### TASK INSTRUCTIONS
Take the line that contains "F -1.255 3.884 8.882" and every line after it in the material below, and quote them exactly.

### GIVEN RECORDS
Relaxed structures: K2NiF6

Films of K2NiF6 were cut with (110) or (111) faces. Each has the bulk's composition, and bare surfaces. The in-plane lattice was held at the bulk's, and all atoms relaxed.

K2NiF6 (Fm-3m), relaxed in LDA (SIESTA):
{"group": "Fm-3m", "cell": {"a": 7.739}, "sites": [["F", "24e", 0, 0, 0.2292], ["K", "8c", 0.25, 0.25, 0.25], ["Ni", "4a", 0, 0, 0]]}

The (110) surface of K2NiF6 (Fm-3m), 11.4 Å film, relaxed in HSE06 (our DFT code):
36
Lattice="5.8022 0 0 0 8.2056 0 0 0 24.0992" pbc="T T F"
F 1.621 4.103 6.584
F 4.181 4.103 6.584
K 0 2.224 7.795
F 2.901 2.333 7.819
Ni 2.901 4.103 7.789
F 2.901 5.872 7.819
K 0 5.981 7.795
F 1.647 4.103 9.056
F 4.155 4.103 9.056
F 1.241 0 9.277
F 4.561 0 9.277
Ni 0 0 10.536
F 0 1.767 10.546
F 0 6.439 10.546
K 2.901 2.061 10.62
K 2.901 6.145 10.62
F 1.251 0 11.785
F 4.551 0 11.785
F 1.65 4.103 12.314
F 4.152 4.103 12.314
K 0 2.042 13.479
K 0 6.164 13.479
F 2.901 2.336 13.553
Ni 2.901 4.103 13.564
F 2.901 5.87 13.553
F 1.66 4.103 14.822
F 4.142 4.103 14.822
F 1.254 0 15.043
F 4.548 0 15.043
Ni 0 0 16.31
F 0 1.769 16.28
K 2.901 1.878 16.304
K 2.901 6.327 16.304
F 0 6.436 16.28
F 1.28 0 17.515
F 4.522 0 17.515

The (110) surface of K2NiF6 (Fm-3m), 11.4 Å film, relaxed in PBEsol (Quantum ESPRESSO):
36
Lattice="5.7073 0 0 0 8.0713 0 0 0 24.0992" pbc="T T F"
F 1.559 4.036 6.614
F 4.148 4.036 6.614
K 0 2.177 7.846
Ni 2.854 4.036 7.83
K 0 5.894 7.846
F 2.854 2.247 7.862
F 2.854 5.824 7.862
F 1.587 4.036 9.111
F 4.12 4.036 9.111
F 1.253 0 9.289
F 4.454 0 9.289
Ni 0 0 10.562
F 0 1.785 10.574
K 2.854 2.03 10.634
K 2.854 6.042 10.634
F 0 6.286 10.574
F 1.263 0 11.826
F 4.445 0 11.826
F 1.591 4.036 12.274
F 4.116 4.036 12.274
K 0 2.006 13.465
F 2.854 2.25 13.526
Ni 2.854 4.036 13.537
F 2.854 5.821 13.526
K 0 6.065 13.465
F 1.6 4.036 14.81
F 4.107 4.036 14.81
F 1.266 0 14.989
F 4.441 0 14.989
F 0 1.788 16.237
F 0 6.283 16.237
Ni 0 0 16.269
K 2.854 1.859 16.253
K 2.854 6.213 16.253
F 1.294 0 17.486
F 4.413 0 17.486

The (110) surface of K2NiF6 (Fm-3m), 11.4 Å film, relaxed in r2SCAN (our DFT code):
36
Lattice="5.6912 0 0 0 8.0486 0 0 0 24.0992" pbc="T T F"
F 1.562 4.024 6.638
F 4.13 4.024 6.638
K 0 2.157 7.857
F 2.846 2.245 7.882
Ni 2.846 4.024 7.85
F 2.846 5.804 7.882
K 0 5.891 7.857
F 1.585 4.024 9.124
F 4.106 4.024 9.124
F 1.249 0 9.316
F 4.442 0 9.316
Ni 0 0 10.581
F 0 1.777 10.591
K 2.846 2.021 10.644
K 2.846 6.028 10.644
F 0 6.272 10.591
F 1.257 0 11.837
F 4.435 0 11.837
F 1.589 4.024 12.262
F 4.102 4.024 12.262
K 0 2.003 13.455
F 2.846 2.248 13.509
Ni 2.846 4.024 13.518
F 2.846 5.801 13.509
K 0 6.045 13.455
F 1.597 4.024 14.784
F 4.095 4.024 14.784
F 1.26 0 14.975
F 4.431 0 14.975
Ni 0 0 16.249
F 0 1.779 16.217
K 2.846 1.867 16.242
K 2.846 6.182 16.242
F 0 6.269 16.217
F 1.284 0 17.461
F 4.407 0 17.461

The (110) surface of K2NiF6 (Fm-3m), 11.4 Å film, relaxed in r2SCAN+rVV10 (our DFT code):
36
Lattice="5.6131 0 0 0 7.9381 0 0 0 24.0992" pbc="T T F"
F 1.525 3.969 6.662
F 4.089 3.969 6.662
K 0 2.102 7.882
F 2.807 2.189 7.908
Ni 2.807 3.969 7.876
F 2.807 5.749 7.908
K 0 5.836 7.882
F 1.547 3.969 9.151
F 4.066 3.969 9.151
F 1.25 0 9.337
F 4.364 0 9.337
Ni 0 0 10.603
F 0 1.777 10.612
F 0 6.161 10.612
K 2.807 1.997 10.657
K 2.807 5.941 10.657
F 1.256 0 11.86
F 4.357 0 11.86
F 1.55 3.969 12.239
F 4.063 3.969 12.239
K 0 1.972 13.442
K 0 5.966 13.442
F 2.807 2.192 13.488
Ni 2.807 3.969 13.496
F 2.807 5.746 13.488
F 1.557 3.969 14.762
F 4.056 3.969 14.762
F 1.26 0 14.948
F 4.353 0 14.948
Ni 0 0 16.223
F 0 1.78 16.192
K 2.807 1.867 16.217
K 2.807 6.071 16.217
F 0 6.158 16.192
F 1.282 0 17.437
F 4.331 0 17.437

The (110) surface of K2NiF6 (Fm-3m), 11.4 Å film, relaxed in LDA (SIESTA):
36
Lattice="5.4723 0 0 0 7.739 0 0 0 24.0992" pbc="T T F"
F 1.454 3.869 6.785
F 4.018 3.869 6.785
K 0 2.045 7.99
F 2.736 2.094 8.024
Ni 2.736 3.869 7.993
F 2.736 5.645 8.024
K 0 5.694 7.99
F 1.478 3.869 9.263
F 3.994 3.869 9.263
F 1.246 0 9.374
F 4.226 0 9.374
Ni 0 0 10.639
F 0 1.774 10.65
F 0 5.965 10.65
K 2.736 1.945 10.695
K 2.736 5.794 10.695
F 1.252 0 11.895
F 4.22 0 11.895
F 1.484 3.869 12.204
F 3.989 3.869 12.204
K 0 1.925 13.404
F 2.736 2.095 13.45
F 2.736 5.644 13.45
K 0 5.814 13.404
Ni 2.736 3.869 13.46
F 1.49 3.869 14.725
F 3.982 3.869 14.725
F 1.258 0 14.837
F 4.214 0 14.837
Ni 0 0 16.106
F 0 1.776 16.075
K 2.736 1.825 16.109
K 2.736 5.914 16.109
F 0 5.963 16.075
F 1.282 0 17.314
F 4.19 0 17.314

The (111) surface of K2NiF6 (Fm-3m), 14.0 Å film, relaxed in HSE06 (our DFT code):
27
Lattice="5.8022 0 0 -2.9011 5.0249 0 0 0 24.674" pbc="T T F"
K 0 0 6.571
F -1.261 2.622 6.592
F 1.261 2.622 6.592
F 0 4.806 6.592
Ni 0 3.35 7.588
F 0 1.906 8.617
F -1.251 4.072 8.617
F 1.251 4.072 8.617
K 2.901 1.675 8.794
K 0 3.35 11.146
F 1.651 0.953 11.317
F 4.151 0.953 11.317
F 2.901 3.118 11.317
Ni 2.901 1.675 12.337
F 2.901 0.232 13.357
F 1.651 2.397 13.357
F 4.151 2.397 13.357
K 0 0 13.528
K 2.901 1.675 15.88
F 0 1.444 16.057
F -1.65 4.303 16.057
F 1.65 4.303 16.057
Ni 0 0 17.086
F 1.261 0.728 18.082
F 4.541 0.728 18.082
K 0 3.35 18.103
F 2.901 3.569 18.082

The (111) surface of K2NiF6 (Fm-3m), 14.0 Å film, relaxed in PBEsol (Quantum ESPRESSO):
27
Lattice="5.7073 0 0 -2.8536 4.9426 0 0 0 24.674" pbc="T T F"
K 0 0 6.62
F -1.275 2.559 6.63
F 1.275 2.559 6.63
F 0 4.767 6.63
Ni 0 3.295 7.637
F 0 1.837 8.677
F -1.263 4.024 8.677
F 1.263 4.024 8.677
K 2.854 1.648 8.833
K 0 3.295 11.152
F 1.591 0.919 11.306
F 4.116 0.919 11.306
F 2.854 3.105 11.306
Ni 2.854 1.648 12.337
F 2.854 0.19 13.368
F 1.591 2.376 13.368
F 4.116 2.376 13.368
K 0 0 13.522
K 2.854 1.648 15.841
F 0 1.458 15.997
F -1.591 4.213 15.997
F 1.591 4.213 15.997
Ni 0 0 17.037
F 1.275 0.736 18.044
F 4.432 0.736 18.044
F 2.854 3.47 18.044
K 0 3.295 18.054

The (111) surface of K2NiF6 (Fm-3m), 14.0 Å film, relaxed in r2SCAN (our DFT code):
27
Lattice="5.6912 0 0 -2.8456 4.9287 0 0 0 24.674" pbc="T T F"
K 0 0 6.647
F -1.268 2.554 6.678
F 1.268 2.554 6.678
F 0 4.75 6.678
Ni 0 3.286 7.68
F 0 1.834 8.714
F -1.257 4.012 8.714
F 1.257 4.012 8.714
K 2.846 1.643 8.864
K 0 3.286 11.171
F 1.589 0.917 11.312
F 4.102 0.917 11.312
F 2.846 3.094 11.312
Ni 2.846 1.643 12.337
F 2.846 0.192 13.362
F 1.589 2.369 13.362
F 4.102 2.369 13.362
K 0 0 13.503
K 2.846 1.643 15.81
F 0 1.451 15.96
F -1.589 4.203 15.96
F 1.589 4.203 15.96
Ni 0 0 16.994
F 1.268 0.732 17.996
F 4.423 0.732 17.996
K 0 3.286 18.027
F 2.846 3.464 17.996

The (111) surface of K2NiF6 (Fm-3m), 14.0 Å film, relaxed in r2SCAN+rVV10 (our DFT code):
27
Lattice="5.6131 0 0 -2.8066 4.8611 0 0 0 24.674" pbc="T T F"
K 0 0 6.679
F -1.268 2.509 6.724
F 1.268 2.509 6.724
F 0 4.705 6.724
Ni 0 3.241 7.729
F 0 1.789 8.763
F -1.257 3.966 8.763
F 1.257 3.966 8.763
K 2.807 1.62 8.905
K 0 3.241 11.18
F 1.549 0.894 11.311
F 4.064 0.894 11.311
F 2.807 3.072 11.311
Ni 2.807 1.62 12.337
F 2.807 0.169 13.363
F 1.549 2.346 13.363
F 4.064 2.346 13.363
K 0 0 13.494
K 2.807 1.62 15.769
F 0 1.451 15.911
F -1.55 4.135 15.911
F 1.55 4.135 15.911
Ni 0 0 16.945
F 1.268 0.732 17.95
F 4.345 0.732 17.95
F 2.807 3.397 17.95
K 0 3.241 17.995

The (111) surface of K2NiF6 (Fm-3m), 14.0 Å film, relaxed in LDA (SIESTA):
27
Lattice="5.4723 0 0 -2.7361 4.7391 0 0 0 24.674" pbc="T T F"
K 0 0 6.824
F -1.266 2.428 6.852
F 1.266 2.428 6.852
F 0 4.622 6.852
Ni 0 3.159 7.851
F 0 1.711 8.882
F -1.255 3.884 8.882
F 1.255 3.884 8.882
K 2.736 1.58 8.992
K 0 3.159 11.211
F 1.481 0.855 11.313
F 3.991 0.855 11.313
F 2.736 3.028 11.313
Ni 2.736 1.58 12.337
F 2.736 0.131 13.361
F 1.481 2.304 13.361
F 3.991 2.304 13.361
K 0 0 13.463
K 2.736 1.58 15.682
F 0 1.449 15.792
F -1.482 4.015 15.792
F 1.482 4.015 15.792
Ni 0 0 16.823
F 1.266 0.731 17.822
F 4.206 0.731 17.822
K 0 3.159 17.85
F 2.736 3.277 17.822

### WRITTEN ANSWER
F -1.255 3.884 8.882
F 1.255 3.884 8.882
K 2.736 1.58 8.992
K 0 3.159 11.211
F 1.481 0.855 11.313
F 3.991 0.855 11.313
F 2.736 3.028 11.313
Ni 2.736 1.58 12.337
F 2.736 0.131 13.361
F 1.481 2.304 13.361
F 3.991 2.304 13.361
K 0 0 13.463
K 2.736 1.58 15.682
F 0 1.449 15.792
F -1.482 4.015 15.792
F 1.482 4.015 15.792
Ni 0 0 16.823
F 1.266 0.731 17.822
F 4.206 0.731 17.822
K 0 3.159 17.85
F 2.736 3.277 17.822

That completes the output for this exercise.